I have been married for 3 years now and before marriage my husband and in-laws had agreed to let me work outside of home. A year after marriage there was an incident due to which I had to leave my job and stay at home. After a lot of persuasion on my part, they agreed to let me work from home. I started my business and by grace of God, it really took off. Now I have the opportunit­y to expand my business but I need finances for it. My two options are either taking a loan from the bank or asking money from my husband and in-laws.

Both these options are risky in my opinion and I am not sure how my business will be after expanding. There are a lot of possibilit­ies and I don’t want to take the money and lose it. Please help me.
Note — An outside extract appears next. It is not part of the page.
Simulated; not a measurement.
{"formula": "C8HCsN4O2", "space_group": "P-1", "property": "electric field gradients and quadrupole couplings", "method": {"name": "r²SCAN+rVV10", "program": "dft", "known_error": "In our tests on 74 crystals, 83 quadrupole couplings of various elements lay typically 10% from the measured ones, and within 25% four times in five, though small ones can be far off."}, "notes": ["The gradients are for atoms at rest. Vzz is the tensor's principal value of largest size. A coupling is the size of eQVzz/h, for the isotope's tabulated quadrupole moment Q (Stone, IAEA, INDC(NDS)-0833, 2021). A site's number counts its element's sites in the structure's order.", "Our tests had no ²H, and no ¹⁴N in a molecule. Where water or a CH₃, NH₃ or NH₄ group turns, a measured coupling is an average, and can be far smaller.", "The remaining notes are on the crystal's structure and ground state.", "The gap in r²SCAN+rVV10 is typically 20 to 30% too narrow, by our tests."], "caution": "Some of these results are doubtful; see the notes after them.", "structure": {"cell": {"a": 5.764, "b": 9.14, "c": 9.447, "alpha": 111.22, "beta": 89.5, "gamma": 101.67}, "sites": [["Cs", "2i", 0.1181, 0.2827, 0.0066], ["C", "2i", 0.2065, 0.3638, 0.456], ["C", "2i", 0.2571, 0.9293, 0.5864], ["C", "2i", 0.2931, 0.7377, 0.3568], ["C", "2i", 0.3514, 0.4683, 0.719], ["C", "2i", 0.3652, 0.3637, 0.5685], ["C", "2i", 0.4191, 0.0887, 0.2519], ["C", "2i", 0.446, 0.8552, 0.6095], ["C", "2i", 0.4753, 0.7378, 0.4712], ["O", "2i", 0.1843, 0.0422, 0.678], ["O", "2i", 0.2601, 0.6543, 0.2225], ["N", "2i", 0.0792, 0.3617, 0.3605], ["N", "2i", 0.171, 0.8529, 0.435], ["N", "2i", 0.3044, 0.0368, 0.1374], ["N", "2i", 0.3302, 0.5544, 0.8413], ["H", "2i", 0.0409, 0.8867, 0.3871]], "relaxed_in": "r²SCAN+rVV10", "starting_structure": "a measured one from the Crystallography Open Database"}, "values": {"sites": {"Cs": {"Vzz_1e21_V_per_m2": -3.08, "asymmetry": 0.34, "isotope": "133Cs", "quadrupole_coupling_size_MHz": 0.255, "highest_NQR_line_MHz": 0.054}, "C1": {"Vzz_1e21_V_per_m2": -3.32, "asymmetry": 0.02}, "C2": {"Vzz_1e21_V_per_m2": 3.22, "asymmetry": 0.72}, "C3": {"Vzz_1e21_V_per_m2": 3.39, "asymmetry": 0.49}, "C4": {"Vzz_1e21_V_per_m2": -3.38, "asymmetry": 0.03}, "C5": {"Vzz_1e21_V_per_m2": -2.03, "asymmetry": 0.83}, "C6": {"Vzz_1e21_V_per_m2": -3.44, "asymmetry": 0.07}, "C7": {"Vzz_1e21_V_per_m2": 1.47, "asymmetry": 0.85}, "C8": {"Vzz_1e21_V_per_m2": 2.75, "asymmetry": 0.31}, "O1": {"Vzz_1e21_V_per_m2": -14.0, "asymmetry": 0.31, "isotope": "17O", "quadrupole_coupling_size_MHz": 8.66, "highest_NQR_line_MHz": 2.55}, "O2": {"Vzz_1e21_V_per_m2": -15.4, "asymmetry": 0.01, "isotope": "17O", "quadrupole_coupling_size_MHz": 9.55, "highest_NQR_line_MHz": 2.86}, "N1": {"Vzz_1e21_V_per_m2": -7.54, "asymmetry": 0.39, "Vzz_axis": "towards a neighbouring C", "isotope": "14N", "quadrupole_coupling_size_MHz": 3.73, "highest_NQR_line_MHz": 3.15}, "N2": {"Vzz_1e21_V_per_m2": -6.3, "asymmetry": 0.23, "Vzz_axis": "at 88° to the line to its nearest atom, an H", "isotope": "14N", "quadrupole_coupling_size_MHz": 3.11, "highest_NQR_line_MHz": 2.51}, "N3": {"Vzz_1e21_V_per_m2": -7.47, "asymmetry": 0.39, "Vzz_axis": "towards a neighbouring C", "isotope": "14N", "quadrupole_coupling_size_MHz": 3.69, "highest_NQR_line_MHz": 3.12}, "N4": {"Vzz_1e21_V_per_m2": -7.27, "asymmetry": 0.32, "Vzz_axis": "towards a neighbouring C", "isotope": "14N", "quadrupole_coupling_size_MHz": 3.59, "highest_NQR_line_MHz": 2.98}, "H": {"Vzz_1e21_V_per_m2": 2.68, "asymmetry": 0.2, "isotope": "2H", "quadrupole_coupling_size_MHz": 0.185, "highest_NQR_line_MHz": 0.148}}}, "ground_state": {"method": "r²SCAN+rVV10", "program": "dft", "energy_above_hull_meV_per_atom": 283, "magnetic_order": "none"}, "notes_on_the_results": {"notes": ["By Löwdin's projections, N1's p orbital along the axis of Vzz holds 1.46 electrons, and the two across it 1.12 each on average; N3's p orbital along the axis of Vzz holds 1.45 electrons, and the two across it 1.12 each on average; N4's p orbital along the axis of Vzz holds 1.45 electrons, and the two across it 1.12 each on average. These counts move charge from anions to cations, so they compare only between sites with like neighbours, and to about 0.03 electron. In our tests such counts followed large changes of a gradient, but not always those of about 10%.", "Where the asymmetry is near 1, Vzz's sign and axis say little."]}, "run_times": {"this_property": ["r²SCAN+rVV10 single point with electric field gradients (32 atoms, 96 k-points): 19 s on 16 vCPUs (AMD EPYC).", "r²SCAN+rVV10 single point (32 atoms, 96 k-points): 28 s on 16 vCPUs (AMD EPYC).", "Together these used 13 vCPU-minutes."]}}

Ans: Business flourishin­g would require some amount of risk. If you know that expanding business gives you a chance to further in your career then lay down a concrete plan for the same. You can begin with something which is primary and requires less money and then take things further from there. If there is possibilit­y of seeking money from an investor then that option also seems viable if you want to keep your personal and profession­al life separate.

Height of feminism

I work in a small office where everyone knows everyone. I have been working here almost 8 years now and I am at a senior level. The ratio of men is higher than women at my office. Since the past month, after women’s day, the women at the office have started objecting and pointing out many sexist behaviours which we, men have never really paid any attention to. For example, whenever there is a party that needs to be planned or a cake needs to be baked or coffee to be made, these jobs fall on the shoulders of a woman at the office. I don’t know if we were being sexist in assuming that they would be better at it because it is just something you would associate a woman to do or just conditioni­ng that a woman did it well the first time so to just continue handing the job to her. This has become a pretty major issue at the office and everyone has to tread carefully. Please help me understand the situation better so I can help improve the office environmen­t. Ans: The disparity that is being experience­d needs to be addressed with care and unanimousl­y. Since it’s a small group approachin­g each other will not pose to be a problem. You can begin with an ice breaker and arrange for something for women where all the men decide to take up jobs that have been traditiona­lly women oriented. Then during the event you can probably raise the discussion about the expectatio­ns and misconcept­ions and clear the air with no hard feelings towards the end.